By Robin Jones, Editor

To mark the closure of the Peel line on the 7 September 1968, the Isle of Man Railway ran a special on the evening of 19 July during the annual Enthusiast Weekend. Hauling the train, which departed Douglas for Port Erin at 6.30pm, was what was advertised as an ‘unusual’ engine, the one which hauled the last train on the Peel line, No 5 Mona. However, the real Mona of 1874 has been in store in an unserviceable condition since late September 1968; and its seemingly magical ‘return’ to service was accomplished by renaming and renumbering sister No 10 GH Wood of 1905. The locomotive, resplendent in an Alisa spring green livery, was carrying the famous headboard of ‘Douglas or Bust’, which the original carried on the last Peel train. DAVID LLOYD-JONES
This year, many venues have arranged events to ‘celebrate’ the end of steam 40 years ago.
From a heritage point of view, this seems a contradiction in terms, for how can we ‘celebrate’ the loss of something that many people hold most dear?
However, was the end of BR steam in August 1968 really a loss? From my retrospective view, it marked the start of a big gain; the seeds of a magnificent new era, a living, vibrant preservation movement that achieved more than anyone back in 1968 watching the ‘15 Guinea Special’ would ever have dreamed possible.
It is ironic that the 40th anniversary is marked by the first movement of A1 Peppercorn Pacific Tornado, Britain’s first new standard gauge main line locomotive since Evening Star appeared in 1960.

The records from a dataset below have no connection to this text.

| crystal | space group | theory | bulk modulus [GPa] |
|---|---|---|---|
| RbYMnWO6 | P21 | r2SCAN+U+rVV10 | 72 |
| CdSb2S4 | C2/m | r2SCAN+rVV10 | 29 |
| Mg2CdTe3 | Cmc21 | DFT-r2SCAN | 38 |
| BiInO4 | P2/c | DFT-r2SCAN | 146 |
| Sc2HfO5 | Cmcm | DFT-r2SCAN | 170 |
| Ca5ZnO6 | C2/m | r2SCAN+rVV10 | 128 |
| Nb2Ni5 | Ibam | DFT-r2SCAN | 225 |
| CsGaP | Immm | DFT-r2SCAN | 23 |
| HgCd2Te3 | Cc | DFT-r2SCAN | 40 |
| YNiSi2 | Cmcm | DFT-r2SCAN | 131 |
| Ba2Ru3O8 | C2/m | DFT-r2SCAN | 119 |
| LaGaSn | Cmcm | r2SCAN+rVV10 | 56 |
| C5H4O2N4 | P-1 | r2SCAN+rVV10 | 14 |
| Ca3V2O7 | Cmc21 | DFT-r2SCAN | 164 |
| BaLa2Mn6Si6 | I4/mmm | DFT-r2SCAN | 64 |
| CsDyO2 | P63/mmc | DFT-r2SCAN | 88 |
| BaIrAs | P213 | DFT-r2SCAN | 87 |
| Y5Ge4 | Pnma | DFT-PBEsol | 76 |
| Zr4NiP | P4/mcc | DFT-PBEsol | 137 |
| TiSn2Se4 | Pbam | r2SCAN+rVV10 | 21 |
| CuMg5O6 | C2/m | DFT-r2SCAN | 166 |
| Ga2AsSe | P4/mmm | DFT-r2SCAN | 77 |
| TiNb3N6 | P21/m | DFT-r2SCAN | 261 |
| LiSc3Pt4 | P4/mmm | r2SCAN+rVV10 | 150 |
Simulation summary

[HSE06 ΔSCF on r²SCAN+rVV10 geometries] hydroxylated (-111) face of monoclinic-phase HfO2 bearing 2.3 terminal and 2.3 bridging OH groups per square nanometer, surface Hf atom (bonded to 6 O, and to O of the adsorbate; 1.6 Å below the adsorbate-free surface's top heavy atom) beside intact adsorbed SiMe3(OEt), at a coverage of 0.76/nm² (remark: its lab check passed, but had no case like this; less sure for a transition metal in a compound): Hf 4f7/2 binding energy shift relative to the substrate peak = 0.36 eV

DFT results

Formula & Symmetry & Case & Functional & Remark & Surface energy σ [J m-2] \\
\hline
TaPtNiCu & I-4m2, tetragonal & (100) face, 3.8 Å film & PBEsol & - & 2.56 \\
Ba4Mg5La & P4/mmm, tetragonal & (110) face, 11.8 Å film & SOGGA & doubtful: it includes the strain energy of another functional's geometry & 0.54 \\
Ta2MoPd & P4/mmm & (110) surface, 11.4 Å film & r²SCAN-L & doubtful: it includes the strain energy of another functional's geometry & 2.19 \\
ScBi3O6 & P21/c, monoclinic & (010) face, 12.3 Å film & PBEsol & doubtful: the cell isn't fully relaxed & 0.50 \\
Ir3Si & I4/mcm, tetragonal & (101) face, 8.7 Å film & SevenNet-l3i5 (machine-learned potential) & - & 1.91 \\
cubic Ca2Sn & Fm-3m, cubic & (110) face, 10.6 Å film & PET-OMAD-S (machine-learned potential) & - & 0.62 \\
Ru3Co2Ni & P3m1 & (11-20) surface, 3.9 Å film & PBEsol & - & 3.13 \\
hexagonal CsVCl3 & P63/mmc, hexagonal & (11-20) face, 14.4 Å film & PET-OMat-S+D3(BJ) (machine-learned potential) & not the ground state & 0.27 \\
NbCu2 & P6/mmm, hexagonal & (11-20) face, 8.5 Å film & optB86b-vdW & doubtful: it includes the strain energy of another functional's geometry & 2.46 \\
FeCoPt2 & I4/mmm & (100) surface, 9.4 Å film & HSE06 & doubtful: it includes the strain energy of another functional's geometry & 2.28 \\
PtNi3 & R-3m, rhombohedral & (10-10) face, 5.3 Å film & PBEsol & - & 2.32 \\
MgSc2Co & P4/mmm, tetragonal & (110) face, 4.4 Å film & HISS & doubtful: it includes the strain energy of another functional's geometry & 1.39 \\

* Ge2 Na1 Ru2 (I4/mmm): r2SCAN (remark: the magnetic order is undecided) largest atomic moment 0.26 μB, magnetisation 0.00 T, size of the spin polarisation at Fermi level 0.0 %, lead of parallel spins over the best other order -1 meV per magnetic atom
* La2ThO3I3 (C2/m): r2SCAN+rVV10 largest atomic moment 0.13 μB, magnetisation 0.03 T, size of the spin polarisation at Fermi level 65 %, lead of parallel spins over the best other order 11 meV per magnetic atom
* manganese(II) diarsenate (Mn2As2O7) (C2/m): r2SCAN largest atomic moment 4.19 μB, magnetisation 0.00 T, lead of parallel spins over the best other order -12 meV per magnetic atom
* ScMgIn (I4mm): PBEsol (remark: the magnetic order is undecided) largest atomic moment 0.30 μB, magnetisation 0.00 T, size of the spin polarisation at Fermi level 0.0 %, lead of parallel spins over the best other order -2 meV per magnetic atom
* Ca2 Fe3 O8 (P1): r2SCAN+U largest atomic moment 3.85 μB, magnetisation 0.00 T, lead of parallel spins over the best other order -45.4 meV per magnetic atom
* VO (P63/mmc): r2SCAN+U largest atomic moment 2.11 μB, magnetisation 0.00 T, lead of parallel spins over the best other order -508 meV per magnetic atom
* S5 Sc1 Ti4 (P-6m2): r2SCAN (remark: the magnetic order is undecided) largest atomic moment 0.37 μB, magnetisation 0.00 T, size of the spin polarisation at Fermi level 0.0 %, lead of parallel spins over the best other order 0.0 meV per magnetic atom
* Mn2 O8 Tc3 (R3m): r2SCAN+U largest atomic moment 3.96 μB, magnetisation 0.00 T, lead of parallel spins over the best other order -25 meV per magnetic atom
* layered lithium iron dioxide (R-3m): r2SCAN largest atomic moment 3.88 μB, magnetisation 0.00 T, lead of parallel spins over the best other order -14 meV per magnetic atom; vs experiment: LiFeO2 (tetragonal, I41/amd): ordered moment 4.5 μB (for Fe, 77 K)
* manganese(II) chromate (MnCrO4) (P-42_1m): r2SCAN+U largest atomic moment 2.56 μB, magnetisation 0.00 T, size of the spin polarisation at Fermi level 0.0 %, lead of parallel spins over the best other order -5.8 meV per magnetic atom; vs experiment: Mn0.5Cr0.5O2 (alloy, orthorhombically distorted rutile, CaCl2 type, Pnnm): saturation moment per atom 0.107 μB
* Cl6 Mn1 Tc1 (R3): r2SCAN+rVV10 (remark: the magnetic order is undecided) largest atomic moment 4.36 μB, magnetisation 0.12 T, lead of parallel spins over the best other order -35 meV per magnetic atom
* Li4 Mn1 O3 (I-4m2): r2SCAN largest atomic moment 3.93 μB, magnetisation 0.00 T, lead of parallel spins over the best other order -178.8 meV per magnetic atom
* Sb2 Ti5 V1 (P-4m2): r2SCAN largest atomic moment 1.70 μB, magnetisation 0.00 T, size of the spin polarisation at Fermi level 0.0 %, lead of parallel spins over the best other order -18 meV per magnetic atom
* EuGa2 (Imma): PBE largest atomic moment 6.77 μB, magnetisation 1.23 T, size of the spin polarisation at Fermi level 71 %, lead of parallel spins over the best other order 14 meV per magnetic atom
* Br9 Mo2 Rb3 (P6_3/mmc): r2SCAN+rVV10 largest atomic moment 1.86 μB, magnetisation 0.00 T
* Sr3N2(CN2)2 (P-1): r2SCANh largest atomic moment 0.31 μB, magnetisation 0.00 T, lead of parallel spins over the best other order -59 meV per magnetic atom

That in itself is cause to celebrate, apart from the superb Keighley & Worth Valley 40th anniversary gala, which recalled not the launch of one of our Premier League lines just a few weeks before BR dispensed with steam, but with the diesel derailment on the Saturday which threatened to spoil all, showcased the determination of staff and volunteers to make sure that didn’t happen.
Isn’t that what the heritage sector has been about – the building of the Llyn Ystradau deviation on the Ffestiniog Railway, the restoration of Duke of Gloucester, the rebuilding of the Welsh Highland Railway, the Bluebell and Isle of Wight Steam railways’ wondrous achievements with coaches, a double-track heritage main line at Loughborough, the running of a GWR prairie in main line service on the continent…
Who would have foreseen that 2008 would again see line-ups of four A4 Pacifics, or three working on the main line the same weekend? Not only that, but also regular timetable steam, on the ‘Jacobite’ in the West Highlands, on the ‘Shakespeare Express’ between Birmingham and Stratford-upon-Avon and the ‘Scarborough Spa Express”?
Did the thought of losing steam forever back in August 1968 spur many more enthusiasts on to take the long, hard steps to ensure that it would survive? Subsequent decades indicate that it most certainly did.
Yes, let’s celebrate the occasion big time – and we are setting the pace with this souvenir issue.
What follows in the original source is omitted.